According to the article on the fifth round of fantasy NBA drafts, which type of league will its advice focus on?

TEXT SHOWN:
————————
Fantasy NBA: Analysis of Fifth Round

Posted by Alvin Lai Categories: Fantasy, NBA,

Rajon Rondo

There is a lot of good talent available in the early middle rounds, but most of the players typically taken in this area have at least one tragic fantasy flaw. Otherwise people would nab them earlier on. This looks like a good year to pass on the top tiers of point guards, because a lot of useful players at that position are available now. Let us break down the players typically taken in the fifth round based on Yahoo’s average draft position rankings. As always, the advice will focus on head-to-head leagues.

49. Rajon Rondo, PG, Boston Celtics (50.4)

A monster in the steals department, circle Rondo’s name if you drafted Dwight Howard. Able to keep pace with Jason Kidd in rebounds, assists and steals, Rondo does not shoot the three-ball. However, he does hit more than 50% of his shots, which is why you should target him for a big ball team.

50. Marcus Camby, C, Los Angeles Clippers (50.8)

Big time in boards and blocks when he plays, injuries are a part of the game with this second overall pick from the Allen Iverson draft. Camby would be another guy to look at if you have drafted Howard already.

51. Mehmet Okur, PF/C, Utah Jazz (52.3)

Contrast Camby with Okur. With his good percentages and three-point shot, Okur fits in with an efficient small ball team. His 0.7 blocks and 7.7 boards per game from last season will not win you those categories, but consider that someone in your league already drafted LaMarcus Aldridge 2-3 rounds earlier, and his production in those categories is not much more than Okur, but Okur can still play his ace in the hole with the moneyball.

52. Michael Redd, SG/SF, Milwaukee Bucks (54.0)

Redd comes back from injury, and has demonstrated in the past that he can fill up the hoop to the tune of 25 ppg. There is no in-between with Redd. He could be the reason you win your league if he puts in a healthy campaign, or he could end up a bust again because of injury.

53. Stephen Jackson, SG/SF, Golden State Warriors (55.1)

Looking at just the numbers, SJax is still a 20-5-5 with three-point range. With all the drama going on with the Warriors, drafting him is risky. Will he get traded? What will his role be on his new team? For sure he will drop in your draft, and some of the reasons for that are out of his control. But will you blink when he remains available in the sixth round? Seventh? Sooner or later, the draft position starts to balance out the risks involved.

54. Rudy Gay, SF/PF, Memphis Grizzlies (55.3)
55. O. J. Mayo, SG, Memphis Grizzlies (55.4)

Gay and Mayo are the two main reasons why fantasy owners cringed when the team added Zach Randolph and Allen Iverson to the team. Just last year, there were numerous “versus” type articles comparing Gay to Danny Granger. Now, Granger is a first-round lock, and Gay has dropped to the end of the fifth round. If he can maintain last year’s numbers, he is not a bad pick here. Mayo had a very productive rookie season, and Iverson is currently injured. Picking between Redd, SJax, and Mayo will be tough.
————————
EXCERPTED DATA:

Rough figures, taken from calculations and perturbed at random.

For reference, the approximate r2SCAN+rVV10 with HSE06 band edges valence offset (film less substrate) for Fd-3m La2Zr2O7(110) on Fd-3m MgSc2S4(110) is -1.80 eV.
Note that the approximate r2SCAN+rVV10 with HSE06 band edges valence offset (film less substrate) for F-43m CdTe(110) on P42/mnm GeO2(100) is about 3.12 eV.
For P63/mmc YCuO2(11-22) on Fm-3m SnF3(100), the valence offset (film less substrate) at the approximate r2SCAN+rVV10 with HSE06 band edges level of theory is 1.8 eV.
If approximate r2SCAN+rVV10 with HSE06 band edges is used for orthorhombic ThS$_2$ (011)/rhombohedral Ba$_3$W$_2$O$_9$ (01-12), the resulting valence offset (film less substrate) is about 2.68 eV.
For the valence offset (film less substrate) for cubic BaS (100)/cubic RuSi (100), the approximate r2SCAN+rVV10 with HSE06 band edges value is -1.6 eV.
For reference, the approximate r2SCAN+rVV10 with HSE06 band edges valence offset (film less substrate) for cubic Bi$_4$Si$_3$O$_{12}$ (110)/cubic LaAlO$_3$ (110) is about 0.4 eV.
According to approximate r2SCAN+rVV10 with HSE06 band edges, the valence offset (film less substrate) for I4/mmm RbAgO(110) on P-1 HfZrO4(001) [baddeleyite (001)] equals about 0.01 eV.
The approximate r2SCAN+rVV10 with HSE06 band edges prediction for the valence offset (film less substrate) of cubic SiGe (110)/tetragonal HgCdTe$_2$ (100) [zincblende (110)] is about 1.3 eV.
Evaluating the valence offset (film less substrate) for R-3 CaPtF6(01-12) on P-4m2 Ga2AsP(100) [zincblende (110)] with approximate r2SCAN+rVV10 with HSE06 band edges gives -3.6 eV.
The approximate r2SCAN+rVV10 with HSE06 band edges value of the valence offset (film less substrate) for zinc-blende BN (100)/cubic KNiF$_3$ (100) is 2.1 eV.
Using approximate r2SCAN+rVV10 with HSE06 band edges, we find that the valence offset (film less substrate) for cubic Cu$_3$NbSe$_4$ (100)/cubic Ge (100) is about -1.41 eV.
The value we adopt for the approximate r2SCAN+rVV10 with HSE06 band edges valence offset (film less substrate) of orthorhombic Ag$_3$PS$_4$ (100)/half-Heusler ThNiSn (100) is -1.2 eV.
Question: For t-HfO$_2$ (001)/tetragonal LiOH (001), what is the valence offset (film less substrate) in approximate r2SCAN+rVV10 with HSE06 band edges? Answer: about 0.34 eV.
Approximate r2SCAN+rVV10 with HSE06 band edges | orthorhombic GdScO$_3$ (100)/pyrochlore-type La$_2$Zr$_2$O$_7$ (110) (remark: 4f levels left out) | valence offset (film less substrate) | -0.06 eV
Going by approximate r2SCAN+rVV10 with HSE06 band edges, the valence offset (film less substrate) for cubic ZrO$_2$ (110)/rhombohedral RbIO$_3$ (11-20) should be 0.33 eV.
When tetragonal ZnSnAs$_2$ (110)/rhombohedral RbPrSe$_2$ (10-11) (remark: 4f levels left out) is treated with approximate r2SCAN+rVV10 with HSE06 band edges, the valence offset (film less substrate) is 0.98 eV.
Property: valence offset (film less substrate); system: rhombohedral KLaO$_2$ (0001)/t-HfO$_2$ (101); approximate r2SCAN+rVV10 with HSE06 band edges value: 5.0 eV.
Evaluating the valence offset (film less substrate) for orthorhombic TaVO$_5$ (101)/cubic C (100) with approximate r2SCAN+rVV10 with HSE06 band edges gives about -1.7 eV.
Estimated by a model fitted to DFT

At the ML-r2SCAN+rVV10 level, cubic LaN(100) on top of cubic CaO(100) shows a work of separation of 0.58 J/m². At the ML-r2SCAN+rVV10 level, Ni(111) on MoO2(010) (tugarinovite structure) (remark: this method has passed no lab check, and failed one on pairs that react) shows a work of separation of 1.85 J/m². At the ML-r2SCAN+rVV10 level, the interface between CuPd(110) and LaGaO3(120) (remark: this method failed a lab check: a work of adhesion's change between two substrates) shows a work of separation of 1.37 J/m². At the ML-r2SCAN+rVV10 level, tetragonal RuO2(100) on top of hexagonal Pd2Ge(10-10) shows a work of separation of 1.73 J/m².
————————
THE COMPLETED TASK:
Head-to-head leagues.